Zelenskyy, Murphy and Pence headline Sunday’s Face the Nation episode
Zelenskyy, Murphy and Pence will share one Sunday stage as Washington wrestles with Ukraine aid, ceasefire diplomacy and GOP divisions over Russia.

Ukrainian President Volodymyr Zelenskyy, Democratic Sen. Chris Murphy and former Vice President Mike Pence will anchor Sunday’s Face the Nation, putting three of the most revealing voices in the Ukraine fight on the same broadcast as Congress and the White House keep testing the limits of U.S. support.
The episode is scheduled for Sunday, May 31, 2026, at 10:30 a.m. ET on CBS, with streaming set for 12:30 p.m. ET on Paramount+ and CBSNews.com. Face the Nation, hosted by Margaret Brennan, is one of the longest-running news programs in television history, and CBS has used the hour to put major policymakers and newsmakers under direct questioning on the top issues of the day.

The guest list lands as Ukraine remains at the center of U.S. foreign policy and congressional debate. In March 2025, the State Department said the war between Ukraine and Russia was “unsustainable” and said the United States would use its leverage, influence and national power to advance peace and a sustainable resolution. The department also says the United States and its allies have committed billions in assistance to Ukraine since Russia seized Crimea in 2014 and launched its full-scale invasion in 2022.
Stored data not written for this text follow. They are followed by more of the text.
Simulation summary

compound  case  theory  remark  result
amorphous AlOF model  ligand transfer F* + Sn(acac)2 → acac* + SnF(acac), which hands acac to a top Al atom (originally bonded to 4 F and 2 O), 1.39 nm² supercell  RPBE//r2SCAN+rVV10  not checked against measurements; one site of one small amorphous model; the starting site has a lower form  adsorption energy before reaction (negative if bound) 0.32 eV; reaction energy with products still adsorbed, relative to the separated reactants 2.67 eV; energy of reaction from isolated reactants to desorbed products, with the surface in its most stable structure found -0.31 eV
bcc W(110)/O/bcc W(110) junction with 45.8 O atoms per nm²  bottom layer named first, in-plane close-packed directions parallel  PBEsol  the same calculation in r2SCAN missed its lab check; an idealized interface; the parted faces rebuild; a small or negative work is unsure; a lower structure may exist  minimum work of separation 0.00 J/m²
paired Sc_Al and O_N substituents at the 180° DW on (10-10) in wz-AlN  IDB* zigzag boundary, defect charge q = +1, at (0.333, 0.667, 0) and (-0.333, 0.333, 0) in units of the non-polar parent's lattice vectors, sheet density of one defect per 93 Å², wall translated with a flat profile  r2SCAN+rVV10  not checked against measurements; uncorrected for its images' field, which can attract the wall  largest overall uphill energy for the domain wall to get past the defect, easier of the two directions 3.316 eV; highest overall energy barrier for domain-wall motion past the defect in the harder direction 3.352 eV
amorphous indium gallium oxide with an atomic In:Ga ratio of 2:1  O atom (bonded to 3 In and 1 Ga; 2.63 Å from the defect) at interstitial H (charge +1; as a hydroxyl; nearest metals Ga at 2.5 Å, Ga at 2.6 Å, Ga at 2.6 Å, In at 2.8 Å and In at 2.9 Å)  r2SCAN  not checked against measurements; a learned potential made the glass; without the cell's charged background, about 0.2 eV higher per unit of positive charge; with the core hole its sign may differ  initial-state oxygen 1s core-electron binding energy minus its mean value in the film without defects 0.12 eV; initial-state O 1s core-level binding energy shift relative to the same atom in the defect-free structure 0.00 eV
pre-reaction adduct HCl·Si(O)(OSiH3)2 that goes on to form SiCl(OH)(OSiH3)2 in the gas phase  singlet; second reactant: a molecular model of a silanone, which is an Si=O; surface modeled: silica  r2SCAN-D4//ωB97X-D3(BJ)  not checked against measurements  enthalpy minus the summed enthalpies of the isolated reactants, all at 298 K -43.9 kJ/mol
gaseous bis(bis(trimethylsilyl)amido)tin (Sn(hmds)2)  N atom (bonded to 2 Si and Sn; one of 2 alike), free gas-phase molecule  HSE06 ΔSCF on r2SCAN+rVV10 geometries  -  binding energy Eb of the nitrogen 1s level with respect to the vacuum level on a scale anchored to one measured peak 401.94 eV; N 1s core-level shift with respect to N bound to 3 H atoms in gaseous NH3 -3.58 eV
HF-mediated Si–N bond cleavage in the Si(NH2)2(OH)-N(SiH3)2 cluster model of SiN_x in water  extra explicit waters: 3, etchant: 1 M, mechanism: associative  r2SCAN-D4/SMD//B3LYP-D4  this method missed its lab check; probably overstates the barrier, as another protonated group would leave first; another path, with a much lower barrier, may be taken instead; ωB97M-V's Si-N barriers are far below those from measured etch rates  activation free energy at 25 °C (largest rise from the reactants or any earlier minimum) 65.8 kJ/mol; decadic logarithm of the Eyring–Polanyi rate per bond in s⁻¹ at 25 °C with etchant at 1 mol dm⁻³ 1.3
aqueous cleavage of the Si-As bond of SiH2(OH)-AsH2 (a cluster model of arsenic-doped silicon) by HF2⁻  extra explicit waters: 3, etchant: 1 M, mechanism: associative  PBE0-D3(BJ)/SMD//B3LYP-D4  this method missed its lab check  activation free energy at 25 °C (largest rise from the reactants or any earlier minimum) 47.3 kJ/mol; decadic logarithm of the Eyring–Polanyi rate per bond in s⁻¹ at 25 °C with etchant at 1 mol dm⁻³ 4.5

Zelenskyy’s appearance comes amid continuing wartime pressure and diplomacy. In March 2026, the United States and Ukraine issued a joint statement in Jeddah saying Ukraine was prepared to accept a U.S.-backed immediate 30-day ceasefire if Russia reciprocated. That framework keeps the focus on whether diplomacy can produce a halt in fighting, and whether Moscow is willing to match the terms.
Murphy has pressed the case on Capitol Hill with unusual urgency, describing Ukraine aid as an “existential moment” and saying the Senate should move quickly to approve supplemental assistance. He has also said, “We’re at the zero hour with respect to Ukraine’s needs.” For Democrats, that argument is about holding the line on European security and signaling that Washington cannot drift on a war that has already reshaped alliances.
Pence brings a different kind of Republican pressure point to the broadcast. He has publicly rebuked Donald Trump’s suggestion that Ukraine “may be Russian someday” and warned that a Russian victory could embolden Moscow against NATO allies. That split, with Pence still defending Ukraine while Trump’s rhetoric pulls in the opposite direction, captures one of the central divides inside the Republican Party.
Taken together, the three guests frame the week’s national agenda with unusual clarity: whether the United States continues to underwrite Ukraine’s defense, whether ceasefire diplomacy can move beyond statements, and whether either party can hold a stable position on Russia as the war grinds on.